• **Activity**
Lift out each line of the data that holds "remark".

• **Excerpted data**
Computed values

PET-OMat-S (machine-learned potential) gives monoclinic CoNiPt6Si8 (Cm, monoclinic) a transverse speed of sound in a polycrystal of 2.518 km/s and an elastic Debye temperature of 344.9 K. r2SCAN meta-GGA predicts that a neutral missing O atom (Va_O) (site 4 of 8) in monoclinic HfTi2VO8 (Pm, monoclinic) (24-atom cell) has a net spin moment of the cell of 4 μB and a largest spin moment on one atom of 1.315 μB.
compound; space group; system; method; remark; electron band mass [m0]
KTl2Br3; Immm; -; LDA; doubtful; 0.66
CaB2C2; #140; -; PBEsol; doubtful: two programs disagree under PBEsol; 0.55
Al3InGa6P10; #1; -; r²SCAN; doubtful; 0.38
Ga2BN2As; #44; -; PBEsol; -; 0.17
InMnF3; #12; -; r²SCAN; not the ground state; 0.60
bismuth selenoiodide; #11; 2D form, 2-layer-thick film; HSE06+D3; -; 0.22
Sb2SeS3; Cm; -; rVV10; -; 0.31
InSbTe3; #62; 2D form, 1L; r2SCAN+D3(BJ); -; 0.69
AgBiSF2; #63; -; r2SCAN+SOC; -; 0.82
BaSrLa2N2Se2; #7; -; r²SCAN; -; 0.51
La4Ti2N4TeS3; #38; -; r²SCAN; doubtful; 0.33
CsCaSbBr6; #149; -; optB88-vdW; -; 1.19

DFT results

TeO3 (Fd-3m) by evGW0 -> calculated bandgap 3.21 eV; vs measured: TeO3 (R-3c): band gap = 3.1 eV (reanalysis of a published diffuse reflectance spectrum)
CdAlSbTe (Cc) by DFT-HSE06 -> calculated bandgap 1.75 eV
Pb2LuSbO6 (R3) by DFT-HSE06 -> calculated bandgap 4.13 eV
CsKNi3As3 (Amm2) by r2SCAN+rVV10 -> calculated bandgap 0.00 eV
InAlO3 (P63/mmc) by DFT-HSE06 -> calculated bandgap 4.10 eV
AgSnF5 (I-4) by r2SCAN+rVV10 -> calculated bandgap 2.09 eV
ThGa3 (Pm-3m) by DFT-r2SCAN -> calculated bandgap 0.00 eV
KNaTeS2 (Cmc21) by r2SCAN+rVV10 -> calculated bandgap 1.00 eV
LaBN2 (P-6) by DFT-HSE06 -> calculated bandgap 1.59 eV
CuScCl4 (Cmcm) by DFT-HSE06 -> calculated bandgap 2.74 eV
In3NbS2 (P-3m1) by optB86b-vdW -> calculated bandgap 0.00 eV
NdTc6Si2 (I4/mmm) by DFT-r2SCAN (remark: 4f levels left out) -> calculated bandgap 0.00 eV
hydrophilite (calcium chloride) by DFT-HSE06 -> calculated bandgap 7.06 eV; vs measured: band gap = 10.5 eV (single crystal, XPS and quantum yield)
cadmium hydroxyfluoride (Pmn21) by DD-r2SCANH with spin-orbit coupling -> calculated bandgap 5.62 eV
spinel ZnGa2O4 (Fd-3m) by DD-r2SCANH with spin-orbit coupling -> calculated bandgap 5.62 eV
ordered GaI0.5Br0.5 (Amm2) by G0W0 with spin-orbit coupling -> calculated bandgap 1.56 eV
MnRhBe2 (Fm-3m) by DFT-r2SCAN -> calculated bandgap 0.00 eV
Cs2TiO2F2 (Imm2) by r2SCAN+rVV10 -> calculated bandgap 3.39 eV
Ba3AsN (P63/mmc) by DFT-HSE06 -> calculated bandgap 1.46 eV
boron thiophosphate (I222) by DFT-HSE06 -> calculated bandgap 2.95 eV; vs measured: BPS4 (alloy, Ibam): band gap = 3.3 eV (UV-vis-NIR spectroscopy)
Dy2Pt4Ga3 (R-3m) by DFT-r2SCAN (remark: 4f levels left out) -> calculated bandgap 0.00 eV
Na3VO4 (Pmn21) by DFT-HSE06 -> calculated bandgap 5.76 eV
SmCuO2 (R-3m) by DFT-HSE06 (remark: 4f levels left out) -> calculated bandgap 3.85 eV
LiNi4Sn5 (P-6m2) by DFT-r2SCAN -> calculated bandgap 0.00 eV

• **Output**
compound; space group; system; method; remark; electron band mass [m0]
NdTc6Si2 (I4/mmm) by DFT-r2SCAN (remark: 4f levels left out) -> calculated bandgap 0.00 eV
Dy2Pt4Ga3 (R-3m) by DFT-r2SCAN (remark: 4f levels left out) -> calculated bandgap 0.00 eV
SmCuO2 (R-3m) by DFT-HSE06 (remark: 4f levels left out) -> calculated bandgap 3.85 eV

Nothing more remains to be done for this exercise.